Overfitting vs Underfitting - Looking for the sweet spot

Generalization is a machine learning concept that evaluates how a model performs on testing or unseen data. A model could score 99% accuracy on a training model, however if it cannot replicate the accuracy results then the model is useless. Our model could either underfit or overfit in these situations, all to say that they both fail to predict patterns in the data. Before we explain underfit and overfit, let's understand bias and variance.

Bias and variance are two predictive models that can differentiate a good model from a not so good model.

According to EliteDataScince, "Bias occurs when an algorithm has less flexibility to learn the true signal from a dataset." A model with high bias will be consistent with it's results however, it would be inaccurate. A good way to remember bias is to think about 'bias towards people'. If you are biased towards someone and would likely make wrong assumptions about them.

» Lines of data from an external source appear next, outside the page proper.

According to OFR2, Y2ScZrP4 (P2/m) has an electronic density of states near the Fermi level (within about 0.2 eV) of 0.224 states/eV per atom.
According to PET-OMat-S (machine-learned potential), Zr3N2 (R-3m) has a lowest zone-center optical phonon frequency (negative if imaginary) of 106.9 1/cm.
At the HSE level, NaAlSe2 (C2/c) (+1.6% biaxial strain in the (001) plane, other dimensions held) (remark: without LO-TO splitting) shows a highest phonon wavenumber at q = 0 (without LO–TO splitting) of 426 1/cm.
At the r2SCAN+rVV10 level, CrAu5 (Cmmm) (-0.75% biaxial strain in the (001) plane) shows a calculated VBM–CBM gap of 0.0 eV.
According to GGA-PBEsol, Ir$_{2}$NiGa (P4/mmm) has a bulk modulus B$_{0}$ of 277 GPa.
At the GGA-PBEsol level, MoNiAl$_{2}$ (Fm$\bar{3}$m) shows a unit-cell parameter a of 5.974 Å, a density ρ of 6.499 g/cm3, a mean distance to the closest neighbouring atom of 2.587 Å, a shortest Mo–neighbor distance in the first coordination shell of 2.587 Å and a maximum distance from Mo to its first-shell neighbors of 2.587 Å.
At the r²SCAN level, TiVSi$_{2}$C$_{4}$ (Pm) shows an average distance between Si and its 4 nearest neighbours of 1.894 Å and an average distance between V and its 4 nearest neighbours of 1.950 Å.
According to r²SCAN, TaAu3 (I4/mmm) has a basal-plane ρλ of 16.26 10⁻¹⁶ Ω m² and a ρ × λ parallel to the c axis of 15.73 10⁻¹⁶ Ω m².
At the r2SCANh level, CsZnAs (P$\bar{6}$m2) shows a calculated minimum direct band gap of 1.300 eV.
At the HSE06+D3(BJ) level, BiSAt (P21/m) shows a formation energy from the elements of -0.6 eV per atom.
According to r²SCAN, ordered Ba$_{0.5}$Sr$_{0.5}$Al$_{2}$O$_{4}$ (P1) has a CBM effective mass of 0.44 m0.
According to HSE06+D3(BJ), Nb$_{3}$VO$_{10}$ (Pm) has a volume of 13 A^3/atom.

On the other hand, EliteDataScience explained variance as "algorithm's sensitivity to specific sets of training data". Such models are usually complex models that try to find patterns using variables that should have no affect. These models are accurate on average however, they are in consistent with their results. For instance, using your name to find the brand of toothpaste would be an example of high variance.

We should also understand that there is a trade off between the two. A high bias model, would be low variance and vice a versa. So as a data scientist you should be looking for a sweet spot.

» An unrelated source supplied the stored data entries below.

First-principles data

[r2SCAN+rVV10] amorphous InGaZnO4 with 6.9 OH per nm², reaction O-H* + Hf(NMe2)4 → O-Hf(NMe2)3* + HNMe2 (Hf(NMe2)4 = tetrakis(dimethylamido)hafnium), 1.16 nm² cell (remark: this method missed its lab check on barriers; a lower path may exist; a lower, reacted state exists; one patch of a glass that a learned potential made; the slab has a lower form): activation barrier (from the adsorbed state) = 0.82 eV
[ωB97M-V//ωB97X-D3(BJ)] gas-phase dissociation InH2(OEt)⁺ → InH2⁺ + OEt (remark: not checked against measurements; a structure keeps a stray imaginary mode): dissociation energy at 0 K = 1.34 eV
[RPBE] Si (space group Fd-3m), ordered alloy with O on 1 of 16 Si sites, neutral Si15O cell of symmetry Imm2, in shear on (111) along [11-2], other stresses relaxed (remark: the cell distorts with no load, and only one orientation of that was followed): true shear stress (at 1.4% shear strain) = 0.59 GPa, true shear stress (at 3.5% shear strain) = 1.42 GPa, true shear stress (at 7% shear strain) = 2.71 GPa, true shear stress (at 10.5% shear strain) = 3.86 GPa, true shear stress (at 14% shear strain) = 4.84 GPa, true shear stress (at 17.5% shear strain) = 5.59 GPa
[DD-RSH-CAM] 2H-MoS2, Pt at the Mo position (remark: a charge may not be stable): highest stable charge = 1 e, lowest stable charge = -2 e
[r2SCAN] amorphous In-Ga-Zn-O (In:Ga:Zn = 5:1:6), H atom (neighbours Zn at 1.69 Å (which has 3 O), In at 2.08 Å (4 O), In at 2.15 Å (4 O); nearest O at 2.64 and 2.70 Å) at an O vacancy holding one H (charge +1; as H on metal; the missing O was bonded to 2 In and 2 Zn; nearest metals Zn at 1.9 Å, In at 2.0 Å, In at 2.2 Å, Zn at 2.4 Å and Zn at 3.0 Å) (remark: such values missed their lab check, which had only other elements; a learned potential made the glass): quadrupole coupling C_Q of ²H = 0.042 MHz, field-gradient asymmetry η = 0.42
[HSE06 on r2SCAN+rVV10 geometries] a free-standing (0001) film of 6 cation layers cut from wurtzite (P63mc) AlN, 2×2 cell, with 2 × (Cl⁻ added on the positive face and H⁺ added on the negative face) per 33 Å² cell (remark: not checked against measurements; includes the effect of the field from its faces' net charge): excess energy per surface area (mean of both faces, relative to the crystal and free HCl at 0 K) = 0.893 J/m², energy relative to the bulk wurtzite (P63mc) phase and free HCl at 0 K = 154.7 meV per cation
[HSE06] interstitial O in amorphous In-Ga oxide (In:Ga = 1:2), at a site where it rests at charge 0 as a peroxide ion, with O bonded to Ga at 2.01 Å, Ga at 2.10 Å, In at 2.45 Å, and O bonded to Ga at 1.94 Å, In at 2.33 Å (remark: a learned potential made the glass; not checked against measurements, and a related check on crystals missed; a single hole may be bound too weakly; one site in one model): transition level below conduction band (0/-1) = 0.64 eV, transition level below conduction band (-1/-2) = 1.68 eV, transition level above valence band (0/-1) = 2.32 eV, transition level above valence band (-1/-2) = 1.28 eV
[DD-PBE0 on HSE06 geometries] ZnO, Li–vacancy defect pair (Li_Zn–v_Zn), charge -2, spin 1/2, about C1 symmetry, nucleus: Zn with 4 O at 1.94 to 1.99 Å, 3.48 Å from the atom with the most spin (remark: the isotropic part lacks core polarization): isotropic ⁶⁷Zn hyperfine coupling a = -1.00 MHz, axial ⁶⁷Zn hyperfine coupling b (A∥ = a + 2b) = 0.09 MHz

So you might be wondering where does underfitting and overfitting falls?

Underfitting

Underfitting occurs when a model does not fit the training data set and therefore cannot be generalized on the new dataset. This could be result of a simple model, that is, there are not enough independent variables to predict the dependent variable. It could also occur when we use linear regression on non-linear dataset. If we have to explain underfitting model in terms of bias/variance, it would be high variance and low bias.

Overfitting

On the other hand, overfitting is a result of a few too many independent variable. Instead of learning the pattern, the model would just memorize the points. It would even consider the noisy points or outliers to find a pattern. Even though the training model would give exceptional predictions, the results would not be replicated on the test dataset. SO if you see 99% accuracy on your training dataset, be suspicious. This complex model would have high variance and low bias.

There are multiple techniques that are used to overcome both underfitting and overfitting however that is a post for another day.